Assignment A: In the perf mem email, which column of the store output will be empty?
Assignment B: List every command line that follows a $ sign in the perf mem email, leaving out the $ sign itself.

*** Opening of Supplied text ***

Re: [PATCH v3] perf mem: enable sampling loads and stores simultaneously

From: Stephane Eranian
Date: Wed Dec 17 2014 - 11:38:16 EST


On Wed, Dec 17, 2014 at 11:07 AM, Arnaldo Carvalho de Melo
<acme@xxxxxxxxxx> wrote:
> Em Wed, Dec 17, 2014 at 04:23:55PM +0100, Stephane Eranian escreveu:
>>
>> This patch modifies perf mem to default to sampling loads
>> and stores simultaneously. It could only do one or the other
>> before yet there was no hardware restriction preventing
>> simultaneous collection. With this patch, one run is sufficient
>> to collect both.
>>
>> It is still possible to sample only loads or stores by using the
>> -t option:
>> $ perf mem -t load rec
>> $ perf mem -t load rep
>> Or
>> $ perf mem -t store rec
>> $ perf mem -t store rep
>>
>> The perf report TUI will show one event at a time. The store
>> output will contain a Weight column which will be empty.

*** Close of Supplied text ***
*** Opening of Dataset content ***

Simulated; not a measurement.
{"formula": "La2MgSnO6", "space_group": "P2_1/c", "property": "Seebeck coefficient against doping and temperature", "of": {"carriers": "electrons"}, "method": {"name": "Boltzmann equation at a constant relaxation time, on r²SCAN's bands with spin–orbit coupling", "program": "The DFT code and BoltzTraP2 26.3.1", "known_error": "In our only tests with gaps over 1 eV in r²SCAN, on three oxides and TiCoSb, whose gaps reach 2.2 eV, it fell short of all 14 measured coefficients, typically by a third."}, "notes": ["BoltzTraP2 interpolated the bands from 145 k-points that symmetry leaves distinct, and misses further points near the edges by about 3 meV.", "Each mass is that of one parabolic band with as many electrons and the same conductivity or Seebeck coefficient.", "The values without an axis are for grains of all orientations side by side. In so low a symmetry the axes are the conductivity's principal ones, which are found anew at each doping and temperature.", "While one sign of carrier conducts, the coefficient depends on how the relaxation time changes with energy, and not on its length. The second set of values has scattering in proportion to the density of states, which in doped crystals missed measurements by more, nearly always falling short, and sometimes had the wrong sign.", "The highest power factor is sought among the dopings of 10¹⁷ to 10²¹ per cm³ that give the coefficient the carriers' own sign, and leave the Fermi level within 0.5 eV of the gap.", "Doping only moves the Fermi level in the static crystal's bands, which is crude at 10²¹ per cm³. Phonon drag and polarons are left out, and whether the crystal can be so doped or so heated isn't calculated.", "The remaining notes are on the crystal's structure and ground state.", "The gap in r²SCAN is typically 20 to 30% too narrow, by our tests."], "caution": "The crystal's structure or ground state is in some doubt; see the notes after the results.", "values": {"net_doping_per_cm3": [1e+18, 1e+19, 1e+20, 1e+21], "seebeck_coefficient_microvolt_per_K": {"300 K": [-442, -249, -90, -6], "600 K": [-533, -337, -155, -31], "900 K": [-603, -405, -217, -73]}, "seebeck_coefficient_with_scattering_by_density_of_states_microvolt_per_K": {"300 K": [-388, -199, -54, 37], "600 K": [-477, -281, -104, 24], "900 K": [-546, -349, -161, -16]}, "seebeck_coefficient_by_axis_microvolt_per_K": {"best conducting": {"300 K": [-442, -248, -90, -6], "600 K": [-533, -336, -154, -32], "900 K": [-602, -405, -217, -75]}, "second": {"300 K": [-442, -249, -90, -6], "600 K": [-534, -337, -155, -30], "900 K": [-603, -405, -217, -71]}, "third": {"300 K": [-442, -249, -90, -7], "600 K": [-534, -337, -155, -31], "900 K": [-603, -406, -217, -73]}}, "conductivity_over_relaxation_time_1e18_per_ohm_m_s": {"300 K": [0.04, 0.4, 3.7, 18], "600 K": [0.036, 0.36, 3.3, 15], "900 K": [0.024, 0.24, 2.2, 10]}, "conductivity_over_relaxation_time_by_axis_1e18_per_ohm_m_s": {"best conducting": {"300 K": [0.049, 0.48, 4.4, 21], "600 K": [0.043, 0.43, 3.9, 17], "900 K": [0.029, 0.29, 2.6, 12]}, "second": {"300 K": [0.039, 0.38, 3.5, 18], "600 K": [0.035, 0.34, 3.2, 14], "900 K": [0.023, 0.23, 2.1, 9.9]}, "third": {"300 K": [0.034, 0.33, 3.1, 16], "600 K": [0.03, 0.3, 2.8, 13], "900 K": [0.02, 0.2, 1.8, 8.7]}}, "fermi_level_above_the_conduction_band_bottom_eV": {"300 K": [-0.07, 0.0, 0.1, 0.39], "600 K": [-0.19, -0.07, 0.08, 0.32], "900 K": [-0.37, -0.19, 0.01, 0.24]}, "conductivity_mass_in_electron_masses": {"300 K": [0.7, 0.71, 0.77, 1.6], "600 K": [0.78, 0.79, 0.86, 1.9], "900 K": [1.2, 1.2, 1.3, 2.7]}, "seebeck_mass_in_electron_masses": {"300 K": [0.67, 0.67, 0.68, 0.2], "600 K": [0.68, 0.68, 0.69, 0.52], "900 K": [0.78, 0.78, 0.8, 0.84]}, "highest_power_factor_over_relaxation_time_1e10_W_per_m_K2_s": {"300 K": 3.2, "600 K": 7.9, "900 K": 11}, "doping_at_that_power_factor_per_cm3": {"300 K": 4e+19, "600 K": 1e+20, "900 K": 2e+20}, "seebeck_coefficient_at_that_power_factor_microvolt_per_K": {"300 K": -137, "600 K": -155, "900 K": -172}, "gap_of_these_bands_eV": 4.81}, "structure": {"cell": {"a": 5.64, "b": 5.732, "c": 9.804, "beta": 124.98}, "sites": [["La", "4e", 0.2389, 0.0412, 0.7496], ["Mg", "2a", 0, 0, 0], ["Sn", "2d", 0.5, 0, 0.5], ["O", "4e", 0.1613, 0.2066, 0.4519], ["O", "4e", 0.245, 0.7097, 0.4507], ["O", "4e", 0.3426, 0.0268, 0.2516]], "relaxed_in": "r²SCAN", "starting_structure": "a calculated one from the Materials Project"}, "ground_state": {"method": "r²SCAN", "program": "dft", "energy_above_hull_meV_per_atom": 0, "magnetic_order": "none"}, "notes_on_the_results": {"notes": ["The bands have a gap of 4.81 eV, against a gap of 4.81 eV without spin–orbit coupling. r²SCAN puts empty f bands too low and filled ones too high, so these results would be unreliable if the narrow f bands of La lay near a band edge, which this calculation doesn't tell.", "Within 0.3 eV of their bottom, the conduction bands have minima at Γ (one valley).", "The remaining notes are on the crystal's structure and ground state.", "Learned potentials relaxed some other structures of this formula and put them higher, and DFT didn't calculate them, so one may still be lower."]}, "run_times": {"this_property": ["r²SCAN+SOC single point with band energies, 3 runs (20 atoms, 36 k-points): from 20 s (bands at 48 k-points) to 46 s (bands at 102 k-points) on 16 vCPUs (AMD EPYC), summing to 91 s.", "BoltzTraP2, band interpolation and Boltzmann transport (20 atoms, 37 bands, 145 irreducible k-points): 11 s on 4 vCPUs (AMD EPYC).", "BoltzTraP2, band interpolation and search for valleys (20 atoms, 37 bands, 145 irreducible k-points): 3 s on 4 vCPUs (AMD EPYC).", "Together these used 25 vCPU-minutes."]}}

*** Close of Dataset content ***

Exercise solution A: The Weight column.

Exercise solution B:
- perf mem -t load rec
- perf mem -t load rep
- perf mem -t store rec
- perf mem -t store rep